I generally remove fields like timestamp
, biburl
, or bibsource
added by
DBLP. They won’t appear in the rendered document, and only clutter my BibTeX
file. Also, I usually change URL
to x-URL
, which effectively comments the
URL out (you could also remove the field, but I’m always a little reluctant to
do so).
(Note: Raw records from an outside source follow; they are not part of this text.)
Computed values

Compound	Symmetry	System	Method	Remark	Result
ordered TaW0.5Mo2.5N4	P3m1	-	PET-MAD-S 1.6 (machine-learned potential)	-	elastic tensor component C44 177.4 GPa; Poisson's ratio (Voigt–Reuss–Hill average) 0.244
PtB(11-20)	P-3m1	9.2 Å film	r²SCAN+SOC	-	density of states within about 0.2 eV of the Fermi energy 0.265 states/eV per atom
ordered W0.5Mo0.5S0.5Se1.5	Pmm2	-	DD-PBE0	-	calculated widest DOS gap near the Fermi level EF 1.279 eV; calculated E_LUMO − E_HOMO 1.279 eV
Zn6Se5Te(10-10)	P31m	18.1 Å film	hybrid DFT (HSE06)	-	calculated Eg^dir 2.582 eV
ScBiTe3	-	neutral Sc-on-Bi antisite defect (Sc_Bi) in a sheet, 35-atom cell	DFT (r2SCAN)	doubtful	IP 6.25 eV
Cu2HgGeS2Se2(110)	Fmm2	14.0 Å film	DFT-PBEsol	-	work function Φ 4.92 eV
In2GaNSb2(11-20)	P3m1	8.2 Å film	r²SCAN+D3(BJ)+SOC	-	EA 4.42 eV
SrRh4Si3	P4/mmm	-	HSE12s	-	density of states within about 0.4 eV of the Fermi energy 0.302 states/eV per atom
W4IrRh3Ni16	P-43m	-	DFT (r2SCAN)	-	calculated band gap 0.00 eV
CrCo2Ge(110)	Fm-3m	8.0 Å film	hybrid DFT (HSE06)	doubtful: it includes the strain energy of another functional's geometry	surface energy per unit area 2.08 J/m^2
Mn2Te3	P63/mcm	(10-11) surface, 4.0 Å film	PBEsol+DMFT	-	largest lasting magnetic moment of any d shell in the paramagnetic regime 3.489 μ_B; largest instantaneous d-electron local moment 3.666 μ_B
NdAsO4	I41/a	(001) surface, 8.6 Å film	DFT (r2SCAN)	-	calculated band gap 2.04 eV
Pt4Au5	I4/mmm	-	DFT (r2SCAN)	-	volume 16.5 A^3/atom
PbHg4Se5(100)	Imm2	6.6 Å film	hybrid DFT (HSE06)	-	calculated band gap 1.44 eV
CsRbAuP	Ama2	neutral He interstitial (He_i), 32-atom cell, from the pure elements	MS1	doubtful: it includes the strain energy of another functional's geometry	formation energy 0.55 eV
FeIr2Co4	Amm2	-	DFT (r2SCAN)	-	total magnetic moment per atom 1.63 μ_B/atom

InGaZnO4 (amorphous, low density, 5.24 g/cm³), O atom (neighbours Ga at 1.84 Å (which has 4 O), Zn at 1.85 Å (3 O), Zn at 1.90 Å (3 O); 2.82 Å from the defect) at an O vacancy (charge 0; the missing O was bonded to 1 In and 3 Zn; nearest metals Zn at 1.8 Å, In at 1.9 Å, Zn at 2.3 Å and Zn at 2.7 Å); HSE06 on r2SCAN geometries (remark: such values missed their lab check; a learned potential made the glass); NQCC C_Q for ¹⁷O 5.64 MHz; ηQ 0.27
- B3 magnesium telluride: DFT (PBEsol) mean electron mass 0.16 electron masses
- Mg4Zn2Cd2TeSSe6 (Cm): DFT (r2SCAN) mean electron mass 0.16 electron masses
- Ga2TeS (C2/m): LDA (VWN) (remark: doubtful) mean electron mass 0.16 electron masses
- Sr4Mg2Bi3P (Cm): DFT (PBEsol) mean electron mass 0.09 electron masses
- MgTl2SiSe4 (I-42m): AM05 mean electron mass 0.30 electron masses
- Ba2SrCaTe4 (P2/m): TM mean electron mass 0.37 electron masses
- Ba3AsPO2Se6 (P3m1): revTPSS (remark: doubtful) mean electron mass 0.33 electron masses
- Cs3Ag2Cl3I2 (I4/mmm): mTASK mean electron mass 0.41 electron masses
- titanium orthosilicate (TiSiO4) (I41md): TASK (remark: doubtful) mean electron mass 3.25 electron masses
- TiSnPtSe6 (P312), sheet, 2 layers: r2SCAN+rVV10 mean electron mass 0.80 electron masses
- Ag2TeCl6 (R-3): PBEsol+D3(BJ) mean electron mass 1.23 electron masses
- Br2ICl (C2/m): TASK mean electron mass 2.19 electron masses
- InAl4P2As3 (Imm2): PBEsol+D3(BJ) mean electron mass 0.38 electron masses
- BaSrCa2Sb2O (I4mm): DFT-LDA mean electron mass 0.15 electron masses
- Tl4Cr2F2I3Cl3 (C2): hybrid DFT (HSE06) mean electron mass 0.40 electron masses
- Ba2HfZrSn4O14 (C2): mBJ mean electron mass 0.58 electron masses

Computed values

1. rhombohedral ordered GaSe$_{0.5}$S$_{0.5}$ (R3m), +0.5% axial strain in the [1$\bar{1}$00] direction: rVV10 (remark: without LO-TO splitting) maximum zone-center phonon frequency (no LO-TO splitting) 323 1/cm; vs measured: unstrained GaSe0.5S0.5 (alloy, layered hexagonal, P63/mmc): highest zone-centre phonon 340 cm⁻¹ (Raman spectroscopy)
2. rhombohedral LaAlO$_{3}$ (R$\bar{3}$c), (10$\bar{1}$0) biaxial strain, ε = +1.6%: r²SCAN lowest ω$_{opt}$(Γ) (< 0 if imaginary) 55.69 1/cm, lattice thermal conductivity at 300 K, averaged over x, y and z 9.415 W/m·K, isotopically pure lattice thermal conductivity κ$_{pure}$ at 300 K, averaged over x, y and z 9.422 W/m·K; vs measured: unstrained LaAlO3 (R-3c): thermal conductivity 0.32 W/(cm K) (single crystal, substrate at superconducting YBCO bolometer operating temperature)
3. monoclinic Cs$_{2}$TlInTe$_{2}$ (Pm), superlattice, 1/1 stacking: SevenNet-0 (machine-learned potential) (remark: doubtful: it relaxed to a cell whose proportions differ from the given one's by over 8%) E$_{f}$ -0.69 eV per atom
4. hexagonal Nb$_{2}$WAlC$_{2}$ (P6$_{3}$mc): PET-OMAD-S (machine-learned potential) lowest ω$_{opt}$(Γ) (< 0 if imaginary) 55.87 1/cm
| formula | symmetry | method | mass density [g/cm3] | signed distance to the hull of all other phases (positive above) [meV per atom] | energy of cohesion [eV per atom] | DOS at E_F [per eV per atom] |
|---|---|---|---|---|---|---|
| In₂Pd₂Sc | P3̄m1 | r²SCAN | 8.13 | 6 | 4.15 | 0.32 |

Simulation summary

formula & symmetry & case & functional & remark & result & observed \\
\hline
Al$_2$Ga & P-3m1 & -2.4% biaxial strain in the (0001) plane & GGA-PBEsol & - & average DOS within approximately ±0.2 eV of the Fermi level 0.400 states/eV per atom; elastic strain energy 9.568 meV atom⁻¹ & - \\
O$_6$PbSnSrTi & Pmm2 & +3% biaxial strain in the (001) plane & LDA & doubtful & conduction-band effective mass 0.73 mₑ & - \\
Ga6Te3Se2S & - & sheet, +3% biaxial strain in its plane & HSE06@PBE & - & computed min. direct gap 1.831 eV & - \\
CoGe$_2$Pt$_3$Si$_2$ & Pm & - & MACE-MPA-0 (machine-learned potential) & - & cell volume per atom 15.1 Å3/atom & - \\
Y2Cr12Sb7 & P3 & - & GGA-PBE & - & lattice parameter a 10.58 Å; c 4.134 Å & - \\
Co3Pd & R-3m & -1% biaxial strain in the (0001) plane & GGA-PBEsol & - & net spin moment 1.33 μ_B/atom & - \\
HfO$_4$Sn & Cmmm & +1.6% biaxial strain in the (100) plane & GGA-PBE & without LO-TO splitting & highest phonon wavenumber at q = 0 (without LO–TO splitting) 715 cm^-1 & - \\
Cu$_3$Ni$_2$ & I4/mmm & - & GGA-PBEsol & - & cell volume per atom 10.9 Å3/atom & - \\
HfSSe$_3$Sn & P3m1 & - & PBE+D3(BJ) & - & frequency of the lowest Γ-point optical mode (negative values denote imaginary frequencies) 23.11 cm^-1 & - \\
ordered CdSe$_{0.5}$Te$_{0.5}$ & P3m1 & - & r²SCAN+rVV10 & - & computed bandgap 0.64 eV & - \\
alpha-lithium aluminium oxide & - & -0.75% biaxial strain in the (0001) plane & GGA-PBEsol & - & static ε$_r$ 10.8 & - \\
rock-salt zirconium(IV) carbide & Fm-3m & - & SCAN & - & cell volume per atom 13.0 Å3/atom & volume 12.98 Å³/atom (298 K, diffraction) \\
ordered SnS$_{1.5}$Se$_{0.5}$ & P3m1 & - & PBE+D3(BJ) & - & conduction-band effective mass 0.33 mₑ & - \\
Mg$_2$O$_3$Zn & P-3m1 & +1.6% uniaxial strain along [0001] & r²SCAN & - & conduction-band effective mass 0.33 mₑ & - \\
B2 AgMg & Pm-3m & - & PET-OMat-S (machine-learned potential) & - & G$_H$ 28.20 GPa; Young's modulus (Voigt–Reuss–Hill average) 73.50 GPa; C$_{11}$ 79.41 GPa; C$_{12}$ 53.61 GPa; C$_{44}$ 47.26 GPa; Poisson's ratio ν$_H$ in the Hill approximation 0.303 & C11 87.2 GPa (beta', single crystal, 77 K), C12 56.4 GPa (at 300 K, by ultrasonic pulse-echo, on a single crystal), C44 47.55 GPa (single crystal, 300 K, ultrasonic pulse-echo) \\
O$_2$PbSnSr$_6$ & P4/mmm & -1% uniaxial strain along [100] & LDA & - & cell volume per atom 25.5 Å3/atom & - \\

First-principles data

β-trigermanium tetranitride by Boltzmann equation in r2SCAN → Wigner coherence term as a fraction of the total lattice thermal conductivity at 300 K (r2SCAN, Boltzmann transport) 0.30 %, lattice thermal conductivity anisotropy ratio κ_max/κ_min at 300 K (BTE, r2SCAN) 2.72, κ_lat along the lowest-conductivity axis (T = 300 K, BTE, r²SCAN) 38.39 W/m·K, average phonon broadening relative to mode frequency at 300 K from the BTE with the r2SCAN functional 0.22 %, average κL at 300 K (BTE, r2SCAN) 60.35 W/m·K, direction-averaged κL (r2SCAN, 300 K, 20 nm grains) 13.5 W/m·K
perovskite YTiO3 [Pnma] by Boltzmann equation in r2SCAN+U (remark: without scattering by spins) → κL,max/κL,min at 300 K from the r²SCAN+U phonon BTE 1.09, κ_lat along the lowest-conductivity axis (T = 300 K, BTE, r²SCAN+U) 5.81 W/m·K, average lattice thermal conductivity at 300 K from the Boltzmann transport equation with r2SCAN+U 6.03 W/m·K, average lattice thermal conductivity at 300 K for a grain size of 50 nm (r2SCAN+U) 3.7 W/m·K
Sc2SiTe [I41/amd], temperature: 300 by HSE06 (remark: without scattering by electrons; metallic, and in good metals electrons carry most of the heat; the lattice part leaves out scattering by electrons, so may be too high) → largest eigenvalue of the κl tensor at 300 K (HSE06 + BTE) 12.78 W/m·K, mean phonon thermal conductivity κph at 300 K for isotopically pure material (Boltzmann transport, HSE06) 11.00 W/m·K, 300 K lattice thermal conductivity (LTC) along a from the Peierls–Boltzmann equation using HSE06 12.78 W/m·K, b-axis lattice thermal conductivity at 300 K (HSE06, phonon BTE) 12.78 W/m·K, component of the lattice thermal conductivity tensor along c at 300 K (DFT-HSE06, BTE) 6.57 W/m·K
La3S6Sn [Cm], carriers: holes by HSE06 → min[E_VB1(k) − E_VB2(k)] for the top two valence bands near the VBM (HSE06) 1.11 eV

Computed values

r2SCAN+rVV10 run on Si32P4O74 supercell representing PSG with Si/P = 8, one Kr atom, at one cell's bottleneck, in a ring of 7 Si, 2 P and 9 O atoms, centred 1.93 Å from the nearest atom of the undisturbed glass, closest contact Kr to O 2.66 Å, at the transition state (remark: the glass is a bond-switching model) finished: krypton partial charge from Bader analysis = 0.02 e, largest single-atom displacement of the glass network = 0.87 Å, glass strain energy = 0.99 eV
DFT results

crystal & symmetry & theory & remark & magnetic moment [μB/atom] \\
\hline
Bi2O2S & Pnnm & r²SCAN & - & 0.0 \\
URh2Zn2 & I4/mmm, #139 & r²SCAN & the magnetic order is undecided & 0.0 \\
rhombohedral perovskite BaCeO3 & - & r²SCAN & - & 0.0 \\
scheelite-type SrZnF4 & - & r²SCAN & - & 0.0 \\
La4AlTe3 & Pm-3m, #221 & r2SCAN+rVV10 & - & 0.0 \\
ThCu5Sb & P21/m, #11 & r²SCAN & - & 0.0 \\
LiScBi & P63/mmc, #194 & GGA-PBE & - & 0.0 \\
Ta5Te2S2 & C2/m, #12 & r2SCAN+rVV10 & - & 0.0 \\
Li2MgCl4 & Imma, #74 & r2SCAN+rVV10 & - & 0.0 \\
Li2SeO4 & Fddd & r2SCAN+D4 & - & 0.0 \\
K4GeO4 & P-1, #2 & r²SCAN & - & 0.0 \\
Sr2AlAsO6 & Fm-3m, #225 & r2SCAN+rVV10 & - & 0.0 \\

Computed values

With GGA-PBEsol, we obtain for GeSiO4(100) surface (P-421m) (t_film = 8.6 Å) an ionization potential of 8.42 eV.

The reason for this is that in bibliography styles which consider the
DOI
field, the link to the doi.org
page would appear twice otherwise, which
does not make sense in my opinion.
Thus, the “Abstract Execution” entry in my BibTeX file finally has the following
shape (here with URL
removed, and not commented out):
@InProceedings{ steinhoefel.haehnle-19,
Author = {Dominic Steinh{\"{o}}fel and Reiner H{\"{a}}hnle},
Editor = {Maurice H. ter Beek and Annabelle McIver and Jos{\'{e}} N.
Oliveira},
Title = {{Abstract Execution}},
BookTitle = {Formal Methods - The Next 30 Years - Third World Congress,
{FM} 2019, Porto, Portugal, October 7-11, 2019,
Proceedings},
Series = {Lecture Notes in Computer Science},
Volume = {11800},
Pages = {319--336},
Publisher = {Springer},
Year = {2019},
DOI = {10.1007/978-3-030-30942-8\_20},
}
That’s it! If you get used to
- Using DBLP
- Citing online sources correctly
- Checking your BibTeX for errors using an automatic linter
you will obtain a nice and correct bibliography in your paper or thesis almost all of the times! Additionally, if you
- Use BibTool, remove superfluous fields, and wrap titles (in Title Case) in double braces,
your BibTeX code will look nice and uniform, including the keys, titles will appear in tidy Title Case, and readers of your bibliography will be happy 😊 Enjoy!